■ **Requirement**
In the entries below, the word "supercell" appears on some lines. Copy each of those lines.

■ **Material provided**
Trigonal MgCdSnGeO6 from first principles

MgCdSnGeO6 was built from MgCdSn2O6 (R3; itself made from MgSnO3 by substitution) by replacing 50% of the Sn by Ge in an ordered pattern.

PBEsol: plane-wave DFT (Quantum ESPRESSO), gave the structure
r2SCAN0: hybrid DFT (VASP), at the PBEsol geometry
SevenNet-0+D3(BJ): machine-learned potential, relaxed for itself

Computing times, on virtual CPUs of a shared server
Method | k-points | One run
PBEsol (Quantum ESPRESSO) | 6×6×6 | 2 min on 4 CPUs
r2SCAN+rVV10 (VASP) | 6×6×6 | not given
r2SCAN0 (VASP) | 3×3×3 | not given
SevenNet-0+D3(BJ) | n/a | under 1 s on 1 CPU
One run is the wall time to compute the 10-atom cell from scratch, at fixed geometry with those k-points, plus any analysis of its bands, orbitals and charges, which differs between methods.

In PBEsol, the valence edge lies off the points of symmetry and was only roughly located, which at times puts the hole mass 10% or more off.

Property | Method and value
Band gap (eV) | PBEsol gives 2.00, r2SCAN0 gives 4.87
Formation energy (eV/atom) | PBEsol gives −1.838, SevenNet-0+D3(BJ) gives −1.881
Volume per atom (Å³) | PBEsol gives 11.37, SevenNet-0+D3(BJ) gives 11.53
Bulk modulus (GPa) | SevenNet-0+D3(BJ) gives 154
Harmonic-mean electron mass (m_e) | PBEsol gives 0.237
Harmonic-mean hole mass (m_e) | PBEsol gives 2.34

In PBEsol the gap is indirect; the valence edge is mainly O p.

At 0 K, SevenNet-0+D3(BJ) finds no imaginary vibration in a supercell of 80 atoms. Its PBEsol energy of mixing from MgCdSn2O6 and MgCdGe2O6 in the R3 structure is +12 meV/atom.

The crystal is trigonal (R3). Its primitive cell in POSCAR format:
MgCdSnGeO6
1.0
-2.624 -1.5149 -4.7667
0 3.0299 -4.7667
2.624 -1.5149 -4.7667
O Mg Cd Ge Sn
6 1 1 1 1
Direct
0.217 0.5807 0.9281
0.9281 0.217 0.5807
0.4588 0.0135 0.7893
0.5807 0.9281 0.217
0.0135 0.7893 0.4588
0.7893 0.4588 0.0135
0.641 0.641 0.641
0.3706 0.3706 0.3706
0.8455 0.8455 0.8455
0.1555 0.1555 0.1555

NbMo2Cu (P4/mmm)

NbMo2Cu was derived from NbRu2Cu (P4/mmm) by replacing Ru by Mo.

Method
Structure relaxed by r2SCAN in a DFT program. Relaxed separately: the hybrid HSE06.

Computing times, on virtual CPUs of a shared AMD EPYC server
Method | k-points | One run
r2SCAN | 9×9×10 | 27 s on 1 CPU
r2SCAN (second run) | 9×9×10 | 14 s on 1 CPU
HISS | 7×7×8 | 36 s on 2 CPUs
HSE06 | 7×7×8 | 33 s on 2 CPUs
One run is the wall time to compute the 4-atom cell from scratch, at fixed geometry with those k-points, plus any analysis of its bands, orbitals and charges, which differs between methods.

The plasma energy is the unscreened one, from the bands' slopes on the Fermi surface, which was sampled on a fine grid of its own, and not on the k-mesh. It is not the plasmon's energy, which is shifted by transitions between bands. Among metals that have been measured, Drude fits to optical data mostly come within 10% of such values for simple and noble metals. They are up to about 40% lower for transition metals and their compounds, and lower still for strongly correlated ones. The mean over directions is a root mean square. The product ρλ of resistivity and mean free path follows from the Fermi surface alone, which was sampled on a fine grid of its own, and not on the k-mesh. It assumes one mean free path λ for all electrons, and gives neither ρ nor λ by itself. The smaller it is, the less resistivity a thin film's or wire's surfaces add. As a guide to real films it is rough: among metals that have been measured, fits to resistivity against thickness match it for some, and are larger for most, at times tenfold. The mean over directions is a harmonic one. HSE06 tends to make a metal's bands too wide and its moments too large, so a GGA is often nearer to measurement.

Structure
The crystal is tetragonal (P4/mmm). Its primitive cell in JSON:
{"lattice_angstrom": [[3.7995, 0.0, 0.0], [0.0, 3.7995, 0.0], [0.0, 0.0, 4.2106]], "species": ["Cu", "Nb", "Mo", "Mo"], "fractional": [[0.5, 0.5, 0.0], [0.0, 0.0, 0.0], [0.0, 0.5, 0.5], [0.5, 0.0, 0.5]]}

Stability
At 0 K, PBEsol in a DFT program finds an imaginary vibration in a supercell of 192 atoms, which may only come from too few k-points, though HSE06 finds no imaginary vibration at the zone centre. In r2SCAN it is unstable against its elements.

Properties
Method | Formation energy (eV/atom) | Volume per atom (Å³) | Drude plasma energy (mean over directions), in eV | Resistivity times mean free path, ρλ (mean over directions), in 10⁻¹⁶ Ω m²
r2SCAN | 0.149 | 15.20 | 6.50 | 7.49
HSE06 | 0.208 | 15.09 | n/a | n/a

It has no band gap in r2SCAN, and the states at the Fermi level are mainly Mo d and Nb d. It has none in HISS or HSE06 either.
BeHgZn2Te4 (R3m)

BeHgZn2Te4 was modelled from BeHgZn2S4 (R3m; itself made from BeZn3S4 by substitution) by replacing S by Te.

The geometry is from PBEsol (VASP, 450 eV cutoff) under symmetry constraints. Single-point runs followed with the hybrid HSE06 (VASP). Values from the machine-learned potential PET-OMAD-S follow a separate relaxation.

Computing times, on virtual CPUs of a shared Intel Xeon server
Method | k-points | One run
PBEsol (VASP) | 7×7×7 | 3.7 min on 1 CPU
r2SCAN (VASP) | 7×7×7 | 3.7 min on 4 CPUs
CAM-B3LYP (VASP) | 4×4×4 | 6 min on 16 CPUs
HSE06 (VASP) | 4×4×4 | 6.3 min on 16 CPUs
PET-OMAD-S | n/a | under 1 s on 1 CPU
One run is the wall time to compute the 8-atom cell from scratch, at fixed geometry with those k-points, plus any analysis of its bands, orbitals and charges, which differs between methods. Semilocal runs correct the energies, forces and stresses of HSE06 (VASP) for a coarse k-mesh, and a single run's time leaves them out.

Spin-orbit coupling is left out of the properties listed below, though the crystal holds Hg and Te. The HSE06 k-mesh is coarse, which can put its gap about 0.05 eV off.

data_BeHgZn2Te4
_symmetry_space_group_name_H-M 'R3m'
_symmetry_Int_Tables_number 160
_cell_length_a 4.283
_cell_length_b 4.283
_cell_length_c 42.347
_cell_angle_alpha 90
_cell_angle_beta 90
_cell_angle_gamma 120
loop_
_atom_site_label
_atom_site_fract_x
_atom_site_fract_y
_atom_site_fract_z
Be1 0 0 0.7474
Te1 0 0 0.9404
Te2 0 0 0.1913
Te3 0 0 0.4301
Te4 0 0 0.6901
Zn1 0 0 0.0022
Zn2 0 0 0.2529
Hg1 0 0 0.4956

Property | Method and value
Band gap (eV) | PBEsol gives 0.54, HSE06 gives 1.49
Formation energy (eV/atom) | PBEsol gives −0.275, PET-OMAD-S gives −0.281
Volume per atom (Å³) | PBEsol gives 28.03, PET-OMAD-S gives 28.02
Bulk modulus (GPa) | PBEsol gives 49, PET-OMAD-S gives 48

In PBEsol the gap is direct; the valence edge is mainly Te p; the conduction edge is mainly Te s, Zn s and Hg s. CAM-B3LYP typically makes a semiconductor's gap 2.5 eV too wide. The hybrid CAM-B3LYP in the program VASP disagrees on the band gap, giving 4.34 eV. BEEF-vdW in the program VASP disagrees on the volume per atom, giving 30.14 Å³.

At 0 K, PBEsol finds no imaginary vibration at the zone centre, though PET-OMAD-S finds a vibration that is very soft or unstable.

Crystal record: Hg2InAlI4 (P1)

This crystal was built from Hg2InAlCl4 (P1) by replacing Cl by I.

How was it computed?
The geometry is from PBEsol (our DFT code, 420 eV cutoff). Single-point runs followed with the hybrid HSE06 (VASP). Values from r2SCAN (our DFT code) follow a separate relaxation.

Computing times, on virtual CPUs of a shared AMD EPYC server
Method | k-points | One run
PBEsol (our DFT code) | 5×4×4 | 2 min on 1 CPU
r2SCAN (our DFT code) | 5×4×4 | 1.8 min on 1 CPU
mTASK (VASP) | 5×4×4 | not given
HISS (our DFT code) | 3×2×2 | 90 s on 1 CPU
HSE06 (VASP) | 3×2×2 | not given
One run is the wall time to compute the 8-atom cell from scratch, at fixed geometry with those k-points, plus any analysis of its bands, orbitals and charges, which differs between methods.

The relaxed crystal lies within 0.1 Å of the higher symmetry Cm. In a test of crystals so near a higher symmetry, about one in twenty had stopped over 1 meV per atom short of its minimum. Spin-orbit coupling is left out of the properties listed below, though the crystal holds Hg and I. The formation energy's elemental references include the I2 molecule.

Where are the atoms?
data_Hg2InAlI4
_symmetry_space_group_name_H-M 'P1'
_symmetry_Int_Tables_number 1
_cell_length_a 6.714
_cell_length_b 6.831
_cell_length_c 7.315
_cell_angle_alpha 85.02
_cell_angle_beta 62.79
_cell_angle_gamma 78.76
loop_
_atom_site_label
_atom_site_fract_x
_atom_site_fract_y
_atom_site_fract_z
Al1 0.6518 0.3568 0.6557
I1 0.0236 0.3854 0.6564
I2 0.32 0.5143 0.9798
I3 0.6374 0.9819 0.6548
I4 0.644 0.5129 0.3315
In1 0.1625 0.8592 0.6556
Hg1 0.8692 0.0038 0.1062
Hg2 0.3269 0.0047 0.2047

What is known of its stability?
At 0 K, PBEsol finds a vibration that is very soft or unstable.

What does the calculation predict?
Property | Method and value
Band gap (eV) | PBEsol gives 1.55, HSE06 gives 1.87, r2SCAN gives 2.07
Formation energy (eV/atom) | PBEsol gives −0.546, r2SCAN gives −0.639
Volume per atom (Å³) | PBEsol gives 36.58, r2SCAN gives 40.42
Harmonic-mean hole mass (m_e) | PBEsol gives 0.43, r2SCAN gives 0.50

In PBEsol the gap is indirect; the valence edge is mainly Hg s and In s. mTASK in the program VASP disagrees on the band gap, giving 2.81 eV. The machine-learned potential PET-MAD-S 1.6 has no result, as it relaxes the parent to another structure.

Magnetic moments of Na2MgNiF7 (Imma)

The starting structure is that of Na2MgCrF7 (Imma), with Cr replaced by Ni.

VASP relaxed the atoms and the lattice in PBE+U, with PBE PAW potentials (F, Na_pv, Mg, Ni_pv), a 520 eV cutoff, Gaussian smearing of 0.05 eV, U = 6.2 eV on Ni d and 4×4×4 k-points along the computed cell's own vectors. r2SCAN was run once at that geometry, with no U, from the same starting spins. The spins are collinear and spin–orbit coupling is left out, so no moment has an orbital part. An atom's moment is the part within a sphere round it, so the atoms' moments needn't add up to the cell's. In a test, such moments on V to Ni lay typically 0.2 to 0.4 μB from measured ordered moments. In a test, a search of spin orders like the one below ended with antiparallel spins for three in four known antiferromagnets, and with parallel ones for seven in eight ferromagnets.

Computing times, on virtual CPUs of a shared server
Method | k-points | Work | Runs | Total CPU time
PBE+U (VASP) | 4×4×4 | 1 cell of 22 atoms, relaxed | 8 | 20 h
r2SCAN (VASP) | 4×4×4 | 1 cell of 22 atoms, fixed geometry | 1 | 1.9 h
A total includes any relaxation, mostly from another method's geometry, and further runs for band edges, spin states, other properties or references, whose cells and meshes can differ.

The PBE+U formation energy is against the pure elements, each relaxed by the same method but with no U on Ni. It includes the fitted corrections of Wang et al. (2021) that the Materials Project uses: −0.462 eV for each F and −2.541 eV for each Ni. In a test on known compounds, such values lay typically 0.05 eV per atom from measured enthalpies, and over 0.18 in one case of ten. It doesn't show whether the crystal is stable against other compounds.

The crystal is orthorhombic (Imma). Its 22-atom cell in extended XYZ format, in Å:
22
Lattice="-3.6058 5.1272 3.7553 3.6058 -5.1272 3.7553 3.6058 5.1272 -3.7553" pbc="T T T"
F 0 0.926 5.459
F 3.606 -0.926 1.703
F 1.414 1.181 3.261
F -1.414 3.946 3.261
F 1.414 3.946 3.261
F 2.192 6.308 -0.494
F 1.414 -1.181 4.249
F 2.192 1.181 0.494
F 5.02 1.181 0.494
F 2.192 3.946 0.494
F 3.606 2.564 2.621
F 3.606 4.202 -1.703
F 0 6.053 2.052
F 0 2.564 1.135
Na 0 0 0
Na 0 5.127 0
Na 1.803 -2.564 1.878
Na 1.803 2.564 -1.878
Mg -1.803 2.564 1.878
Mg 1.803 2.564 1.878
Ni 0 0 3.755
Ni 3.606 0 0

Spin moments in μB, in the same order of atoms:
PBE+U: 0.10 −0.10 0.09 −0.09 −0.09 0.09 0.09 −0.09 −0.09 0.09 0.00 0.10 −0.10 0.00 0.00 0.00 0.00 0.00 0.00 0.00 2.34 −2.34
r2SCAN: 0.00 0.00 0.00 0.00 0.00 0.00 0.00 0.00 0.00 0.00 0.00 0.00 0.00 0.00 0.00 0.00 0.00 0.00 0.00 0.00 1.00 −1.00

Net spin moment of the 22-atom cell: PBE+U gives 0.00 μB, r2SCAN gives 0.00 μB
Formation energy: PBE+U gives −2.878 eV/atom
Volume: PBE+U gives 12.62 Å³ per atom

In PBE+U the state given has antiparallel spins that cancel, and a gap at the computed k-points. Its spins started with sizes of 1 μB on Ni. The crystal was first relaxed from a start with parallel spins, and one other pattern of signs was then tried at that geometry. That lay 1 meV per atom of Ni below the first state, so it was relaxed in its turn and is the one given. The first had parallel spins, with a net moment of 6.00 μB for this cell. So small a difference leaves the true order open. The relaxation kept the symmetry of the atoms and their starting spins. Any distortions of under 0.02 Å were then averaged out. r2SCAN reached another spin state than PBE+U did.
==
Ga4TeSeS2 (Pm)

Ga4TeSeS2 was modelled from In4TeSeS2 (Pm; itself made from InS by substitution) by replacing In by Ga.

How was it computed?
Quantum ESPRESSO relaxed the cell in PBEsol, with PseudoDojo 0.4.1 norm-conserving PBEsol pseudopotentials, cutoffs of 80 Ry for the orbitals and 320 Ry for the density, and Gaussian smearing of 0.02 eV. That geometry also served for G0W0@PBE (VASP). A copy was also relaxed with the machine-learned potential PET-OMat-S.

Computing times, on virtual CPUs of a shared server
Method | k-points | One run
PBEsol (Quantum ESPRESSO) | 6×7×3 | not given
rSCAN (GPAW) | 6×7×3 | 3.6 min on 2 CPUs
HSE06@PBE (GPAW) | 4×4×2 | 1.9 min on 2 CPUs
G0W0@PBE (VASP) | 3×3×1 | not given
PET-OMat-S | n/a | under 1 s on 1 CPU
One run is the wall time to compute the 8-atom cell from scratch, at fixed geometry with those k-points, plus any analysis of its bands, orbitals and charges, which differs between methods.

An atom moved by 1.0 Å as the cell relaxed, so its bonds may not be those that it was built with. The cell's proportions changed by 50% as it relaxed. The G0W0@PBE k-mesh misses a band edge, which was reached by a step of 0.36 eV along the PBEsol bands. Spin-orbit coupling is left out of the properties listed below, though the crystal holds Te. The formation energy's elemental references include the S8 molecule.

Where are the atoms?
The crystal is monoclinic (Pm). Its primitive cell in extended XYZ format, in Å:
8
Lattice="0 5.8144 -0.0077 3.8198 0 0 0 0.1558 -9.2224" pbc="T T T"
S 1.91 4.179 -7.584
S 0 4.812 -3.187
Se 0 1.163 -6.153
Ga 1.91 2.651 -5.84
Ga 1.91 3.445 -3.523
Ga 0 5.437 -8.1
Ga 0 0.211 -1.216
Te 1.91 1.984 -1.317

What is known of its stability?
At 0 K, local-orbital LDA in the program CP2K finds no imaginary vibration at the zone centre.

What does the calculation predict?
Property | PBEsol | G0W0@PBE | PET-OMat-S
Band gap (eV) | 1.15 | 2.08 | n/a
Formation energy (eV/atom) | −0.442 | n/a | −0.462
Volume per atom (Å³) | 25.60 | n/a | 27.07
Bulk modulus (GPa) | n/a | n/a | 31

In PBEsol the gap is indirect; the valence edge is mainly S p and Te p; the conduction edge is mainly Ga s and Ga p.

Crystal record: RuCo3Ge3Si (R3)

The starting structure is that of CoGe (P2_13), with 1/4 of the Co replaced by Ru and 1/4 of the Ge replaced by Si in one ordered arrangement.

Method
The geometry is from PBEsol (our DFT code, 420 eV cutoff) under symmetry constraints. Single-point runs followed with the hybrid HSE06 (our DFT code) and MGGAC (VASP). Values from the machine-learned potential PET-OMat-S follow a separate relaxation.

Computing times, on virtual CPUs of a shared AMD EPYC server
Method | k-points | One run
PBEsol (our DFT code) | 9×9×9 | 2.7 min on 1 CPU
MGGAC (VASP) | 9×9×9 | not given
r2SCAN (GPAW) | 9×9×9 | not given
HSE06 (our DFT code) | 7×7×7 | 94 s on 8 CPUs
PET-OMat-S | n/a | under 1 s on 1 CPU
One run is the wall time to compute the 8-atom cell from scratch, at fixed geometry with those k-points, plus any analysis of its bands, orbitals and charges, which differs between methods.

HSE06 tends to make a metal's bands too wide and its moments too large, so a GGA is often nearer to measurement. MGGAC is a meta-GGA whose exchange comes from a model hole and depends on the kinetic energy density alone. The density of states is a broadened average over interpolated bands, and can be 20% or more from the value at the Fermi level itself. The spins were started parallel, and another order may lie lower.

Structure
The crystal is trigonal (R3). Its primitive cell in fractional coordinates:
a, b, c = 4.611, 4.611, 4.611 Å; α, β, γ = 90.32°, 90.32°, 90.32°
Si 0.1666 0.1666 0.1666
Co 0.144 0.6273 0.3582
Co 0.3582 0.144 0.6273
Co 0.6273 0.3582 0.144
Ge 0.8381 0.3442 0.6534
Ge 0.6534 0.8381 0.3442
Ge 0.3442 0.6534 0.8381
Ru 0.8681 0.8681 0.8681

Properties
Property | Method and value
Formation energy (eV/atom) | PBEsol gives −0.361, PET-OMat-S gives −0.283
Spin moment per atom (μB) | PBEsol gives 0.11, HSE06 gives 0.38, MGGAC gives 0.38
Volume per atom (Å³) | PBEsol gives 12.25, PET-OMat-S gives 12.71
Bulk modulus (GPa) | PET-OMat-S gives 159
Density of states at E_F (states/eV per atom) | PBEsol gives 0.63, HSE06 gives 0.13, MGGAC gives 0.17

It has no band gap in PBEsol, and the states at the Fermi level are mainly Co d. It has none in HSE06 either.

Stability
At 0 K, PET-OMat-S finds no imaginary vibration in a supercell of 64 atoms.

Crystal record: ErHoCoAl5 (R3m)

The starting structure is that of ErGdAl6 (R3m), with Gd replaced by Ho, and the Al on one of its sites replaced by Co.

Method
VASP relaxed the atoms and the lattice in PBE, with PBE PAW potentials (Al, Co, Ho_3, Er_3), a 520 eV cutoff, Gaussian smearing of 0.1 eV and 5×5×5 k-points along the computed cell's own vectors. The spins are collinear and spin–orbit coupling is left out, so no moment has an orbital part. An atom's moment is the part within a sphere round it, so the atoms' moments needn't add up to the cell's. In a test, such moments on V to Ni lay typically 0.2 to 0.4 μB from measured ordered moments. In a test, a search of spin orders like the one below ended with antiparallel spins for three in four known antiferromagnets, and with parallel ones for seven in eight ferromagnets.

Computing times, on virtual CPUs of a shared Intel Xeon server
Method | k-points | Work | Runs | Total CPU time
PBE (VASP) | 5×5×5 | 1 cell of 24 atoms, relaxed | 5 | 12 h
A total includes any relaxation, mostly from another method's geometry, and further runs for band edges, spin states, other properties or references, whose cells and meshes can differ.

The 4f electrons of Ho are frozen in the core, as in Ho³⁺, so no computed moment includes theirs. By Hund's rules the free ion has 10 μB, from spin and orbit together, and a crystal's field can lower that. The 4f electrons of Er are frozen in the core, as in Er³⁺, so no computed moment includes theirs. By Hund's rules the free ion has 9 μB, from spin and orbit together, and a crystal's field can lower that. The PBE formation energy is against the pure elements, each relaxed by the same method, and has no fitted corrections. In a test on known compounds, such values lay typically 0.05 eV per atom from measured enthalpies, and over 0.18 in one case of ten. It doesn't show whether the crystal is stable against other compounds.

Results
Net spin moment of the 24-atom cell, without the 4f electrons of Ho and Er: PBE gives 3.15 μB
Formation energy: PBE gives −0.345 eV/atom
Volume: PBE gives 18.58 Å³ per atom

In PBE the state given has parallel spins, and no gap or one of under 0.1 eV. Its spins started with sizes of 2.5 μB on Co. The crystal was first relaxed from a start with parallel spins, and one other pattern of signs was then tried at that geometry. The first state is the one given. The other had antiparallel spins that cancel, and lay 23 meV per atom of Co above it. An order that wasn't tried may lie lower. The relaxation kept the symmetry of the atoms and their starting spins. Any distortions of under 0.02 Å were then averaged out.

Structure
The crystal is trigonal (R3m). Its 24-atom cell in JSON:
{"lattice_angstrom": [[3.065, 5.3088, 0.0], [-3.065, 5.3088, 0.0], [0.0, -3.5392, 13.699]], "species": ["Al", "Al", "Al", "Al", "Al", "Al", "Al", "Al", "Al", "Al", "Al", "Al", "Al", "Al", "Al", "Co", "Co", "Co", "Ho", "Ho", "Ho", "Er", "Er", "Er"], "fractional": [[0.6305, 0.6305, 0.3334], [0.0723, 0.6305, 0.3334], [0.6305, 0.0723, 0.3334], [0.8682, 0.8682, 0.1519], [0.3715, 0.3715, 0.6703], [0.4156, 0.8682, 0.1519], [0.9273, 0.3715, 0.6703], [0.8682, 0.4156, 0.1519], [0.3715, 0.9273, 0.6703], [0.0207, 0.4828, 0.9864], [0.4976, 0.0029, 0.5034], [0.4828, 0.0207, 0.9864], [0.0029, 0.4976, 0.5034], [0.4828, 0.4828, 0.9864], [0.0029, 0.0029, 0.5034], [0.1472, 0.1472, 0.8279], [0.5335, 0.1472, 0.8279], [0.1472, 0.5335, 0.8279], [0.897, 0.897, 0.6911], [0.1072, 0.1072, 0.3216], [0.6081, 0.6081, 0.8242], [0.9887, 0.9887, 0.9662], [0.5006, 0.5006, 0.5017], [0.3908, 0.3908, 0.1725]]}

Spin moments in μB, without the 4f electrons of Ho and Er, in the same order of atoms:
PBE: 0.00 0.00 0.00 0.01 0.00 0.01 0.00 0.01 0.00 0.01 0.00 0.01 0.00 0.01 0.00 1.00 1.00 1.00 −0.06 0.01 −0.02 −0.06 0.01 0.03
...
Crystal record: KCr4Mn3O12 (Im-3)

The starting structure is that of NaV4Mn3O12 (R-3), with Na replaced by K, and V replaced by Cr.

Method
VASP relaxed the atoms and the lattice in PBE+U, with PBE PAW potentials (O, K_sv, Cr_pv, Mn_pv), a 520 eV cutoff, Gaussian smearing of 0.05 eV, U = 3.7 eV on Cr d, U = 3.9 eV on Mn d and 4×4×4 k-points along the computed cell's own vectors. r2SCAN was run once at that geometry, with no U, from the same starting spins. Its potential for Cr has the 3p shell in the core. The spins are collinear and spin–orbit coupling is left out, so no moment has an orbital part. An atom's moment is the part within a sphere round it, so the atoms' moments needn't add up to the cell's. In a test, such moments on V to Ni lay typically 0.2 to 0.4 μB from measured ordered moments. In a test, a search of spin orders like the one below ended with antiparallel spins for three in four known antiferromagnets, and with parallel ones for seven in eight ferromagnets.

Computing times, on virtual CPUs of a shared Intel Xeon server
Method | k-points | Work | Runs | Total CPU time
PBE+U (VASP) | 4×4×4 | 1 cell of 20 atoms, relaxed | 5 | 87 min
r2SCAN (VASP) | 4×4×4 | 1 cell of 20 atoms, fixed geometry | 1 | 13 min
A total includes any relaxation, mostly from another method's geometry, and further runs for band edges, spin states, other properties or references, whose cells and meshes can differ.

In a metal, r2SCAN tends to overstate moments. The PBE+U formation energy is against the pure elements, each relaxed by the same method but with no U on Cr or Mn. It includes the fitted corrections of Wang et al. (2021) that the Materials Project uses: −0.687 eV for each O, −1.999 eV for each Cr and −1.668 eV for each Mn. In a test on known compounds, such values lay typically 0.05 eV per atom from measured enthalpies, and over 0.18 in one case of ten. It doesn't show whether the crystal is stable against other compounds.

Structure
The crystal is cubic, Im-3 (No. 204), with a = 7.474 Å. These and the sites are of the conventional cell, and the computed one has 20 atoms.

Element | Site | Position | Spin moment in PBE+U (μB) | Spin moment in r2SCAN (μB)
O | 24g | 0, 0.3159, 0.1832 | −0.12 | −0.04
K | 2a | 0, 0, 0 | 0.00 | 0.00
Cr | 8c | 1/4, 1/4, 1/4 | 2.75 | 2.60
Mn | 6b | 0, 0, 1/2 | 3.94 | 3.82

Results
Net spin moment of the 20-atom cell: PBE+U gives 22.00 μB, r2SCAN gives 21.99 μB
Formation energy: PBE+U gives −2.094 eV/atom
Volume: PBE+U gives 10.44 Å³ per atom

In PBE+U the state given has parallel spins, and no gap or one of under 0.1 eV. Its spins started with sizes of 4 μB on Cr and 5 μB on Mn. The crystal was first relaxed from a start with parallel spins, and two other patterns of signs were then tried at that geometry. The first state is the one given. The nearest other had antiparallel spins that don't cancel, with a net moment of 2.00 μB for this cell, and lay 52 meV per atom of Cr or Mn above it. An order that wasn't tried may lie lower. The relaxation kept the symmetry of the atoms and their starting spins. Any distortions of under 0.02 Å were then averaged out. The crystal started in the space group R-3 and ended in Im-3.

■ **Solution to this exercise**
At 0 K, SevenNet-0+D3(BJ) finds no imaginary vibration in a supercell of 80 atoms. Its PBEsol energy of mixing from MgCdSn2O6 and MgCdGe2O6 in the R3 structure is +12 meV/atom.
At 0 K, PBEsol in a DFT program finds an imaginary vibration in a supercell of 192 atoms, which may only come from too few k-points, though HSE06 finds no imaginary vibration at the zone centre. In r2SCAN it is unstable against its elements.
At 0 K, PET-OMat-S finds no imaginary vibration in a supercell of 64 atoms.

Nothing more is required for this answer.